February 28, 2023

Studies have shown that heat waves during the summer contribute to an increase in shootings in the U.S. When the thermometer soars, more people are outdoors for longer periods of time and tempers can flare.

Now a team led by Vivian Lyons, a researcher at the UW School of Social Work’s Social Development Research Group, has linked above-average temperatures at any time of the year with an increased risk of shootings. The interdisciplinary study, the largest to date on the issue, was conducted with data from 2015-2020.

Lyons and her colleagues analyzed 100 U.S. cities reporting the highest number of firearm incidents. During a six-year period, there were 7,973 shootings correlated to above-average temperatures – or nearly 7% of the total. Although gun violence was highest during the hottest days, three-fourths of the shootings linked to increased heat were on days that were only moderately above average. (Shootings were classified as those in which at least one person was killed or injured; suicides were not included.)

“We saw a consistent overall relationship between temperature and a higher risk of shootings,” said Lyons. “Knowing that firearm violence is more likely to happen on hotter days, regardless of the season, can help inform violence-prevention efforts in the future.”

The study underscores the importance of exploring heat-mitigation strategies as tools to reduce shootings. This might include deploying more resources on warm days, not just on the hottest days, to be better prepared for a spike in gun violence.

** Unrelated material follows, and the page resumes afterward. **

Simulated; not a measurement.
{"formula": "BaAl2Sb2O7", "space_group": "R32", "property": "point defect", "of": {"defect": "Mg on Al's site"}, "method": {"name": "r²SCAN supercell at one k-point, searched from several starting structures in PBEsol, corrected for its size, and set against HSE06's band edges", "program": "VASP 6.6.1, with our DFT code for the band edges and the permittivity, and pydefect 0.10.1 for the correction", "known_error": "Twenty-four acceptors' levels were 0.26 eV from measured ones on average, and mostly too deep; formation energies were 0.5 eV off for Schottky and Frenkel pairs, nearly all in halides, and a like calculation of neutral oxygen vacancies was 0.8 eV off."}, "notes": ["Charges from +3 to −1 were calculated, in a supercell of 48 atoms whose images lie 10.2 Å apart. There, at one mean-value k-point, away from Γ, VASP relaxed 15 defect structures with PBEsol, and then, with r²SCAN, the best at each charge that the defect held. A relaxation stops, often at its first step in the second functional, once it is predicted to gain under 4 meV more in the first or 8 meV in the second, and that gain is counted. One that runs out of steps may have up to 50 meV left. The size correction (after Kumagai and Oba) uses a static permittivity of 6.3 to 9.1 by axis.", "Only the nearest neighbours are listed, so longer bonds may be left out.", "The remaining notes are on the crystal's structure and ground state.", "The gap in r²SCAN is typically 20 to 30% too narrow, by our tests."], "caution": "Some of these results are doubtful; see the notes after them.", "structure": {"cell": {"a": 5.461, "c": 24.014}, "sites": [["Ba", "3a", 0, 0, 0], ["Al", "6c", 0, 0, 0.4286], ["Sb", "6c", 0, 0, 0.2205], ["O", "3b", 0, 0, 0.5], ["O", "18f", -0.0001, 0.5899, 0.0691]], "relaxed_in": "r²SCAN", "starting_structure": "a calculated one from the Materials Project"}, "values": {"stable_charges": null, "transition_levels": null, "formation_energy_with_fermi_level_at_valence_band_top_eV": null, "formation_energy_with_fermi_level_in_mid_gap_eV": null}, "ground_state": {"method": "r²SCAN", "program": "our DFT code", "energy_above_hull_meV_per_atom": 2, "magnetic_order": "none"}, "notes_on_the_results": {"notes": ["The band edges are HSE06's, by our DFT code, 4.4 eV apart. Aligned by the mean electrostatic potential, HSE06's valence-band top lies 0.46 eV below r²SCAN's, and its conduction-band bottom 0.22 eV above r²SCAN's, whose gap is 3.76 eV with the supercell's settings. These values leave out spin–orbit coupling, which hardly changes the ground state's gap. Unless it is said below, a deep level stays put while those edges move, so its depth changes by that edge's shift.", "The defect's levels aren't settled, since at a charge of +3, +2 and +1 the whole cell rearranged. Started from the same rearrangement, the perfect supercell gains nothing that matters in PBEsol, so the rearrangement is the defect's own, and reaches too far for this cell.", "The study goes on without counting those runs of the defect, so none of the numbers below is settled. That leaves no calculated state at a charge of +3 and +2, though one there may be stable. It may lie far lower, so any formation energy below may be far too high, and any charge beyond those that were calculated is a guess. As the Fermi level rises through the gap, the defect's charge goes from 0 to −1. (0/−1) lies 1.81 eV above the valence-band top and 2.63 eV below the conduction-band bottom: its hole traps itself on and around one Sb (one with 3 O neighbours). That comes from the closed shell's own orbital, counted from the band edge, which avoids the self-interaction that spreads such a carrier. This level moves with that edge, so HSE06's shift is no part of its depth. In our tests a carrier that spreads this far over its neighbours came out 0.2 to 0.3 eV too deep in a cell of the usual size. A missing state could only deepen the acceptor level.", "At a charge of −1, it has 4 O at 1.87 to 1.93 Å, where Al had 4 O at 1.72 to 1.77 Å. At a charge of 0 the defect has the trapped hole. 32% of its orbital is on one Sb, with 52% in all on three O nearby. The Sb's 3 bonds to O, of 1.92 to 1.97 Å, change by between −0.03 and +0.02 Å. At one O, the angle between its two bonds closes from 179° to 135°. A bond forms between one O and one Sb, which close from 3.41 to 2.24 Å.", "Formation energy, not settled: 1.59 eV with the Fermi level in mid-gap (2.00 eV at the valence-band top and −0.63 eV at the conduction-band bottom), under the conditions of growth that favour the defect most, with chemical potentials, counted from the elements at 0 K, of −3.65 eV for Mg and −4.69 eV for Al, in equilibrium with elemental Sb, solid BaAl₂O₄ from the Materials Project, solid Ba₂Sb₂O₅ from the Materials Project, solid BaAl₄Sb₂O₁₂ from the Materials Project and solid MgAl₂O₄ from the Materials Project. Where the energy is below zero, the defect would form until it had moved the Fermi level. These energies put the crystal 2 meV per atom above its competing phases of other formulas, which is within the functional's error, so it is taken as level with them, which narrows the chemical potentials' range or fixes them.", "At a charge of 0 the defect can capture an electron from the conduction-band bottom, which frees 2.63 eV. Its luminescence isn't settled, since its levels aren't, so these numbers are only for information. The atoms then move, by 10.3 amu^½ Å in mass-weighted distance, and give 1.32 eV to phonons, so the emission peaks at 1.31 eV. Of that relaxation, 0.35 eV is the correction for the cell's size, mostly for the ions' polarisation beyond it. The motion and its forces are only those within the cell. By the forces that set off that motion, the phonons' mean energy is 49 meV, and so the Huang–Rhys factor is 27. That makes the band 0.60 eV wide at half its height in the cold, and 0.70 eV at 300 K. The two states' parabolas cross 0.32 eV up, which is the classical barrier to capture without light. Any error in HSE06's gap passes into these energies.", "At a charge of +3, +2 and +1 at least one starting structure didn't settle, or rearranged the whole cell, and is left out.", "These further numbers aren't settled. States at a charge of +3, +2 and +1 aren't counted, since the whole cell rearranged. If they are counted, then by r²SCAN's own states, at +3, +2, +1, 0 and −1, without the trapped one, (+3/+1) lies 0.14 eV above the valence-band top, (+1/0) lies 1.01 eV above the valence-band top and the uncounted state at a charge of +2 misses being stable by 1.43 eV."]}, "run_times": {"this_property": ["Our DFT code, r²SCAN single point (12 atoms, 49 k-points): 8 s on 4 vCPUs (AMD EPYC).", "Our DFT code, HSE06 single point with band energies (12 atoms, 36 k-points, bands at 2 k-points): 34 s on 16 vCPUs (AMD EPYC).", "Our DFT code, r²SCAN single point with band energies (12 atoms, 108 k-points, bands at 4 k-points): 12 s on 4 vCPUs (AMD EPYC).", "Our DFT code, r²SCAN DFPT Γ-point phonons, permittivity and Born charges with their ground state (12 atoms, 49 k-points, further k-points of its own for the field's response): 14 s on 16 vCPUs (AMD EPYC).", "pydefect, finite-size charge corrections, 26 runs: 2 to 4 s each on 4 vCPUs, summing to 80 s.", "Its runs, timed or not, include those on the perfect crystal, and any on an element, but not those behind its hull of competing phases."]}}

Gun violence disproportionately affects areas that have experienced racial and economic inequality in built environments and housing discrimination. These neighborhoods have more abandoned buildings and vacant lots and less green space, so residents often experience disproportionate exposure to heat and other effects of climate change. Increasing tree cover or creating small local parks are ways to cool urban temperatures and make neighborhoods feel safer and more livable.

Lyons joined the School of Social Work in 2022. She received a PhD in epidemiology from the University of Washington where she researched interpersonal violence, firearms and translational research, and recently completed post-doctoral studies at the University of Michigan’s Department of Health Behavior and Health Education.